Let's consider adding an electron to a system which did not have any electrons before. The energy associated is simply:
$$E_{N+1=1}-E_{N=0}=\epsilon_1$$
or just the energy of that electron at that particular level.
DFT, HF, and GW level of theories return the addition energy as expected (i.e. the energy of the level in their corresponding level of theories).
$$\left( -\frac{\nabla^2}{2}+V_0(x_1)\right)\phi_1(x_1)=\epsilon_1 \phi_1 (x_1)$$
Similarly removing the last electron from the system gives the removal energy.
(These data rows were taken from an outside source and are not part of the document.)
Estimates from a network trained on simulations for possibly hypothetical materials:

According to ML-r2SCAN, monoclinic lanthanum gadolinium gold oxide La6Gd5Au9O29 (C2) (evaluated at temperature T = 300 K) has a lattice thermal conductivity along the c axis of 4.3 W m-1 K-1.
According to ML-r²SCAN+U, ZnFe3Te9Mo3Se3 (Pmc21) has a Curie–Weiss temperature of -544 K.
At the ML-r2SCAN level, tetragonal iron gold antimonide FeAuSb (P4/nmm) shows an E_form (SOC) of 0.05 eV per atom.
At the ML-r2SCAN level, rhombohedral intermetallic La8RhZn4 (R-3m) shows a 12 component of the elastic stiffness tensor in Voigt notation of 31 GPa.
At the ML-r²SCAN+U shifted to the HSE06 gap level, Na3CaCr2O8H (C2/m) shows a direct absorption onset at α = 1 μm⁻¹ of 3.80 eV.
At the ML-r2SCAN level, Ru3IrGa3Si2 (I4mm) shows a maximum atomic magnetic moment μ_max of 0.258 μ_B.
According to ML-r2SCAN, rhombohedral intermetallic Sc4Y2AlGa (R-3m) has an interband imaginary permittivity ε″ at 1 eV of 28.9.
According to ML-r2SCAN, SmPd5Al (P4/mmm) has a mean atomic volume of 16.9 Å^3/atom.
According to ML-r2SCAN, tetragonal intermetallic LaTaNi (P4/nmm) has an interband imaginary permittivity ε″ at 1.25 eV of 28.3.
At the ML-r2SCAN level, Th2Cr3Ga8W9 (P-6m2) shows a Ranganathan–Ostoja-Starzewski anisotropy index of 0.068.
At the ML-r2SCAN level, rhombohedral Ca2NBr (calcium nitride bromide) (R-3m) shows an ab-plane effective electron mass of 0.53 m_0.
According to ML-r2SCAN, rhombohedral Y2CTe (R-3m) has a Debye characteristic temperature of 378 K.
Estimates, from a fitted model

# ML-estimated Debye temperature [kelvins]; ML-estimated thermal conductivity [W m⁻¹ K⁻¹]; ML-estimated bulk modulus K [GPa]; ML-estimated melting temperature [K]; ML-estimated energy of formation [eV/at.]
Sc2HgS4 260, 2.1, 80, 1628, -1.62
TiCuSe2 240, 1.5, 59, 1247, -0.89
Mo5AsB2 (I4/mcm, No. 140) 470, 22, 270, 2296, -0.34
Co2EuC2 360, 11, 110, 1548, -0.24
Nb0.9Cr0.1Ge2 (P6/mmm, No. 191) 460, 11, 150, 1646, -0.34
Ta2Au (P42/mnm, No. 136) 270, 16, 220, 2290, -0.10
ordered Ga4Sb0.2P0.8 (I4/m, No. 87) 280, 10, 59, 604, -0.14
SmBCo4 (P6/mmm, No. 191) 400, 18, 160, 1629, -0.29
PdSn3Co 250, 18, 110, 1031, -0.30
La2YRh2 170, 7.5, 69, 1249, -0.68
DyGa2Pt5 250, 20, 180, 1709, -0.84
LaFeAsO0.86F0.14 310, 2.9, 90, 1759, -2.01
Pnma TaCoGe 410, 5.8, 220, 1897, -0.45
Li0.12Cd0.88Cu3V4O12 600, 3.1, 230, 1481, -1.89
Mg1.96Cu0.04P0.72Ir5B2 340, 32, 250, 1904, -0.52
copper strontium tin selenide 220, 0.9, 43, 1094, -0.82
HoNbTiVZr 220, 12, 90, 1468, -0.05
CaCu1.78Cd0.08P2 340, 23, 80, 1431, -0.67
ScCrSi3 (P63/mmc, No. 194) 540, 7.4, 120, 1558, -0.50
CsO2Sc 310, 2.4, 68, 1840, -2.98
Nd2RhV8 270, 5.0, 110, 1434, -0.07
CaC1.92Ti0.08 360, 6.1, 63, 1515, -0.17
LaIn 180, 13, 49, 1456, -0.59
GdTi6Al6 480, 17, 100, 1775, -0.42
Zr3Mn2Sn6 280, 5.7, 100, 1417, -0.46
TiSb5S3 230, 1.1, 43, 971, -0.49
Ba3Pt3Bi4 (I-43d, No. 220) 150, 1.0, 64, 1391, -0.83
Ga3Se4 240, 2.0, 44, 1231, -0.86
BaGdCuCd3 180, 12, 44, 990, -0.31
CuCo2(PO4)2 430, 3.2, 80, 1345, -1.96
Si0.3Ge0.7PbO3 280, 1.5, 58, 1168, -1.85
Ba3InCo6Ga4Sb11 250, 2.7, 63, 1185, -0.43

Estimates, from a fitted model

Columns: ML-estimated band gap E_g [eV]; ML-estimated bulk modulus [GPa]; ML-estimated heat conductivity [W m⁻¹ K⁻¹]; ML-estimated shear modulus [GPa]; ML-estimated low-frequency dielectric constant
Te(SnO2)2: 2.77, 60, 3.1, 32.2, 13.8
Cs2ZnSn3Te8: 1.16, 15.4, 0.48, 9.0, 10.9
CsKP2Se8: 2.29, 13.4, 0.67, 7.1, 8.8
SnGa3Li3S8: 3.15, 36.4, 2.3, 20.5, 8.5
Ba2Mn0.75Mg0.25Ag1.86Se2O2: 1.34, 61, 1.1, 31.7, 18.6
Ag2GePbSe4: 1.15, 37.9, 0.32, 12.6, 23.5
Zn0.99Mn0.01O: 3.31, 143, 30, 44.3, 8.3
Na0.9Ag0.1Br: 5.16, 20.3, 0.9, 10.1, 6.3
Ag2Ba0.05Sr0.95SiSe4: 1.62, 44.3, 0.48, 16.1, 12.4
Ho2FeWO6: 0.94, 165, 2.7, 65, 18.0
Ba2.9Sr0.1HoLa3O9: 4.90, 99, 1.1, 48.5, 30.5
Pb2CdCrRbF10: 3.77, 45.9, 0.67, 20.9, 12.8
BaLi2SnTe0.5S3.5: 2.52, 35.6, 1.2, 18.9, 10.5
Ba3Sn0.4Bi2.6Se8 (Pnma): 0.82, 37.8, 0.44, 19.7, 48.0
GaTb4AsS9: 2.29, 68, 0.9, 32.4, 15.6
CaY2BaO5: 5.08, 113, 1.8, 63, 19.1
Ca2ZnN1.88P0.12: 1.63, 84, 4.4, 47.4, 13.8
CoK2Se2: 2.01, 22.8, 1.5, 9.9, 7.7
Rb0.025Cu0.475GePb1.75S4: 1.58, 37.7, 0.60, 18.5, 32.4
PbTe3P: 0.79, 28.2, 0.78, 12.0, 34.7
SnAg3Er2PrS8: 1.85, 65, 0.56, 26.7, 16.6
EuCd2Sb1.42As0.58 (P-3m1): 0.55, 43.8, 1.8, 23.3, 21.5
V0.15Ti0.85O7I2: 2.91, 36.7, 1.4, 25.3, 22.8
P7F3 (Pbca): 1.99, 14.9, 7.4, 11.7, 8.9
Mg2InCuTe4 in P-4m2 was studied in ML-r2SCAN and r2SCAN+rVV10, where its ionic part of the relative permittivity equals 2.2.
Within ML-r2SCAN and PBEsol+U, CoIn2S4 in I-4 is found to have an ionic part of the relative permittivity of 3.2.
BiSiRuO6 in P312 was studied in ML-r2SCAN and HSE06, where its ionic part of the relative permittivity equals 24.
La4O4Te3 in Cm was studied in ML-DFT (r2SCAN), where its ionic part of the relative permittivity equals 18.
Within ML-r2SCAN+U+rVV10 and HSE06, MnFeSe2 in P-4m2 is found to have an ionic part of the relative permittivity of 3.0.
Y4O4Se3 in Amm2 was studied in ML-DFT (r2SCAN), where its ionic part of the relative permittivity equals 15.
Cr4Zr3O12 in P1 was studied in ML-DFT (r2SCAN), where its ionic part of the relative permittivity equals 13.
Within ML-r2SCAN and r2SCAN+rVV10, CrB7Sb16 in P21/c is found to have an ionic part of the relative permittivity of 1.5.
Within ML-r2SCAN+U and HSE06, Sr3LaMnFeO8 in Amm2 is found to have an ionic part of the relative permittivity of 21.
Within ML-DFT (r2SCAN), AcCdPO in P4/nmm is found to have an ionic part of the relative permittivity of 16.
alpha-ZrNBr was studied in ML-r2SCAN and r2SCAN+rVV10, where its ionic part of the relative permittivity equals 11.
BiAuO2 in Cmcm was studied in ML-DFT (r2SCAN), where its ionic part of the relative permittivity equals 22.
Within ML-DFT (r2SCAN), BAlO3 in Pna21 is found to have an ionic part of the relative permittivity of 5.
Within ML-DFT (r2SCAN), MgO2 in I4/mmm is found to have an ionic part of the relative permittivity of 4.3.
Zn3BeO4 in P-43m was studied in ML-r2SCAN+U and HSE06, where its ionic part of the relative permittivity equals 5.
Within ML-DFT (r2SCAN), MnB12C2 in Imma is found to have an ionic part of the relative permittivity of 2.7.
MoMnInC [Fmm2, No. 42], C–Mo antisite pair, charge: 0; ML-r2SCAN meta-GGA; total energy change on exchanging the positions of two nearby atoms: 6.1 eV
Cu6Be17Ga [R3m, No. 160], Cu–Be antisite pair, charge: 0; ML-r2SCAN meta-GGA; total energy change on exchanging the positions of two nearby atoms: 0.0 eV
Sc5ON4 [R-3m], O and N on each other's sites, charge: 0; ML-r2SCAN meta-GGA; total energy change on exchanging the positions of two nearby atoms: 0.1 eV
TaNb3V8 [P3m1, No. 156], V–Ta antisite pair, charge: 0; ML-r2SCAN meta-GGA; total energy change on exchanging the positions of two nearby atoms: 0.1 eV
WCo9Al2 [P4/mmm, No. 123], Al–W antisite pair, charge: 0; ML-r2SCAN meta-GGA; total energy change on exchanging the positions of two nearby atoms: -0.3 eV
Mg2ThS4 [Fd-3m, No. 227], Mg–Th antisite pair, charge: 0; ML-r2SCAN meta-GGA; total energy change on exchanging the positions of two nearby atoms: 1.3 eV
Th3As4 [Pnma, No. 62], As–Th antisite pair, charge: 0; ML-r²SCAN+rVV10; total energy change on exchanging the positions of two nearby atoms: 5.1 eV
WAsS [P-3m1, No. 164], S–As antisite pair, charge: 0; ML-r²SCAN+rVV10; total energy change on exchanging the positions of two nearby atoms: 0.1 eV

Estimates from a network trained on simulations (not first-principles results):

Ba8Sb3P7 (P2_1/c, No. 14), barium-site vacancy (VBa), in the growth that favours it most | ML-r²SCAN+rVV10 with HSE06 band edges (remark: further charges may be stable) | formation energy for EF in the middle of the band gap: 2.0 eV
Fe2Al4Ti3Mg3O18 (P2_1/m, No. 11), titanium vacancy diffusion, ion charge: 2, path: the easiest | ML-HSE06 on a learned potential's paths | migration energy ΔEm: 2.2 eV
Ni with Re in solid solution (900 K) | ML-r²SCAN | grain boundary segregation free energy: -0.2 eV
GeS2 (I-42d, No. 122), germanium-site vacancy (VGe), in the growth that favours it most | ML-r²SCAN with HSE06 band edges (remark: further charges may be stable) | formation energy for EF in the middle of the band gap: 1.9 eV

1. Ba₃LaAsSe₃ (I4̄3m), neutral missing selenium atom: ML-r2SCAN+rVV10 change of the net moment by a vacancy 0.013 μB
2. Mg₃Nb₆S₁₁ (P3̄m1), neutral missing sulfur atom: ML-HSE change of the net moment by a vacancy -0.001 μB
3. Al8Ag4Ga3Sn (Pm-3m), neutral Ga vacancy: ML-GGA-PBEsol change of the net moment by a vacancy 0.002 μB
4. LaIrAu (F4̄3m), neutral missing iridium atom: ML-r²SCAN change of the net moment by a vacancy -0.005 μB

DFT and HF again fulfills the "correct" expectation, returning the corresponding energy level,
$$\left( -\frac{\nabla^2}{2}+V_0(x_1)\right)\phi_1(x_1)=\epsilon_1 \phi_1 (x_1)$$
However, in COHSEX approximation, GW returns
$$\left( -\frac{\nabla^2}{2}+V_0(x_1)+v_H(x_1)right)\phi_1(x_1)-\int dx_2|left(\phi_1(x_1)\phi_1^*(x_2)W(x_1,x_2)+\delta(x_1-x_2)\frac{1}{2}W_p(x_1,x_2)\right)\phi_1(x_1)=\epsilon_1^\text{GW}\phi_1(x_1)$$
where $W_p=W-v$
The problem is the screening term. The extracted particle screens itself! Hence
$$\epsilon_1^\text{GW}\neq\epsilon_1$$
This is a bad treatment of the induced exchange.
This error can be correct by using an approximate vertex term like
$$\Gamma=\begin{cases} \delta+f_{xc}P & \text{valance} \\ \delta & \text{conduction} \end{cases}$$
where $f_{xc}$ is built from TDDFT with the total term, and contains the quasiparticle contribution.
This approximate term does not correct the atomic limit problem, which is another discussion.